Follow the steps below to set up autogluon-bench:

# create virtual env
python3.9 -m venv .venv_agbench
source .venv_agbench/bin/activate

Install autogloun-bench from PyPI:

python -m pip install autogluon.bench

Or install autogluon-bench from source:

git clone https://github.com/autogluon/autogluon-bench.git
cd autogluon-bench

# install from source in editable mode
pip install -e .

Also, replace all pip install autogluon.bench with pip install -e . in the source code.

Run benchmarks locally

To run the benchmarks on your local machine, use the following command:

agbench run path/to/local_config_file

Check out our sample configuration file for local runs.

The results are stored in the following directory: {WORKING_DIR}/{root_dir}/{module}/{benchmark_name}_{timestamp}.

Tabular Benchmark

To perform tabular benchmarking, set the module to tabular. You must set both Benchmark Configurations and Tabular Specific configurations, and each should have a single value. Refer to the sample configuration file for more details.

The tabular module leverages the AMLB benchmarking framework. Required and optional AMLB arguments are specified via the configuration file mentioned previously.

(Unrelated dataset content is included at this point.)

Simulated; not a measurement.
{"formula": "Ni3Sn2As2", "space_group": "R-3m", "property": "optical response and colour of a metal", "method": {"name": "r²SCAN", "program": "dft", "known_error": "In our tests on 21 metals, its reflectance near 633 nm missed the measured one by 4 percentage points in the median, but by 19 to 28 in copper, TiN and AuAl₂, and in an earlier test by 38 in VN."}, "notes": ["The spectrum is that of independent particles, without local fields or spin–orbit coupling. The free electrons' damping isn't calculated, but taken as 0.1 eV. The transitions between bands are smeared by 0.1 eV, and their lifetimes, which would smooth peaks and dips, are left out.", "A reflectance is a flat surface's at normal incidence, and the colour is that of its mirror reflection in daylight. They and ε are means over polarisations. The film is free-standing and has that mean ε, and the sunlight is AM1.5G. The sphere is far smaller than the wavelength, and a value for a range is a mean over photon energy. The dip is the lowest clear local minimum from 390 to 750 nm, and its place is only rough.", "The lowest plasmon is taken as the first energy at which ε₁ rises through zero with an ε₂ under 2, or under 5 if that zero is sharp. The strongest peak of energy loss can lie far higher. Over 8 eV ε₁ often grazes zero, so the plasmon can be many eV wide, and another zero could have counted. Its energy hasn't been tested against measurement."], "structure": {"cell": {"a": 5.302, "c": 14.141}, "sites": [["Ni", "9d", 0.5, 0, 0.5], ["Sn", "3a", 0, 0, 0], ["Sn", "3b", 0, 0, 0.5], ["As", "6c", 0, 0, 0.2899]], "relaxed_in": "r²SCAN", "starting_structure": "a calculated one from the Alexandria database"}, "values": {"unscreened_plasma_energy_of_free_electrons_eV": 4.03, "polarisation_of_plasmon_and_onset": "none, as they are those of the mean ε", "lowest_plasmon_eV": 16.89, "interband_onset_eV": null, "reflectance_percent": {"450 nm": 52, "550 nm": 58, "633 nm": 57, "650 nm": 56}, "permittivity_at_633_nm": {"ε1": 6.1, "ε2": 28}, "dip_in_reflectance": {"wavelength_nm": 420, "reflectance_percent": 51}, "interband_ε2": {"0.5 eV": 42, "0.75 eV": 38, "1 eV": 35, "1.25 eV": 32, "1.5 eV": 26, "2 eV": 28, "3 eV": 17, "5 eV": 9.9}, "colour_CIELAB": {"L*": 80, "a*": -1, "b*": 5, "C*": 5}, "sunlight_absorbed_by_an_opaque_piece_percent": 42, "daylight_through_a_10_nm_film_percent": 17, "width_of_hyperbolic_range_eV": 0.0, "absorption_of_a_small_sphere_in_water_um2_per_um3": {"400 to 700 nm": 12, "700 to 1350 nm": 4.5}, "mean_interband_ε2_from_800_to_2500_nm": 34}, "ground_state": {"method": "r²SCAN", "program": "dft", "energy_above_hull_meV_per_atom": 117, "magnetic_order": "none"}, "notes_on_the_results": {"notes": ["The free electrons' plasma energy is 4.03 eV (4.0 across c and 4.1 along c). The mean ε₁ first rises through zero at 0.85 eV, but with an ε₂ of 39 that is too damped to count as a plasmon. The lowest zero that is sharp, or has little loss, is the plasmon at 16.89 eV.", "The mean ε₂ of the transitions between bands is already over 1 at 0.3 eV, the lowest energy that is looked at, so no onset is given. A clear window, in which it stays under 1 just above the plasmon, is looked for only where the plasmon lies under 5 eV.", "The absorption of a small sphere of it in water has no strong, clear peak between 0.5 and 5 eV, but rises to 55 μm² per μm³ by 5 eV. The sphere's plasmon needs ε₁ near −3.5 and a small ε₂.", "From 2.70 eV to 3.35 eV, ε₁ is negative for one polarisation and positive for another, and that is the widest of several such stretches. But to count as hyperbolic it has to be larger in size than ε₂ in both, and no such range is 0.05 eV wide. Within that stretch it comes nearest at 2.96 eV, where ε is 2.8 + 16i across c and −4.3 + 19i along c."]}, "run_times": {"this_property": ["r²SCAN single point with independent-particle optics (7 atoms, 8×8×8 k-mesh, 109 bands, k·p interpolation between the k-points): 95 s on 4 vCPUs (Intel Xeon)."]}}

To benchmark a custom branch of AutoGluon on tabular module, use amlb_custom_branch: https://github.com/REPO/autogluon#BRANCH in the configuration file.

Multimodal Benchmark

For multimodal benchmarking, set the module to multimodal. We currently support benchmarking multimodal on a custom branch. Note that multimodal benchmarking directly calls the MultiModalPredictor, bypassing the extra layer of AMLB. Therefore, the required arguments are different from those for tabular.

You can add more datasets to your benchmarking jobs. We provided sample multimodal datasets and object detection dataset. Follow these samples to add custom datasets, then specify dataset_name in your local config file. Please follow the section Install From Source for more instructions on how to develop with source.

Run benchmarks on AWS

AutoGluon-Bench uses the AWS CDK to build an AWS Batch compute environment for benchmarking.

To get started, install Node.js and AWS CDK with the following commands:

curl https://raw.githubusercontent.com/creationix/nvm/master/install.sh | bash  # replace bash with other shell (e.g. zsh) if you are using a different one
source ~/.bashrc
nvm install 18.16.0  # install Node.js
npm install -g aws-cdk  # install aws-cdk
cdk --version  # verify the installation, you might need to update the Node.js version depending on the log.

To initiate benchmarking on the cloud, use the command below:

agbench run /path/to/cloud_config_file

This command automatically sets up an AWS Batch environment using instance specifications defined in the cloud_config_file. It also creates a lambda function named with your chosen LAMBDA_FUNCTION_NAME. This lambda function is automatically invoked with the cloud config file you provided, submitting multiple AWS Batch jobs to the job queue (named with the PREFIX you provided).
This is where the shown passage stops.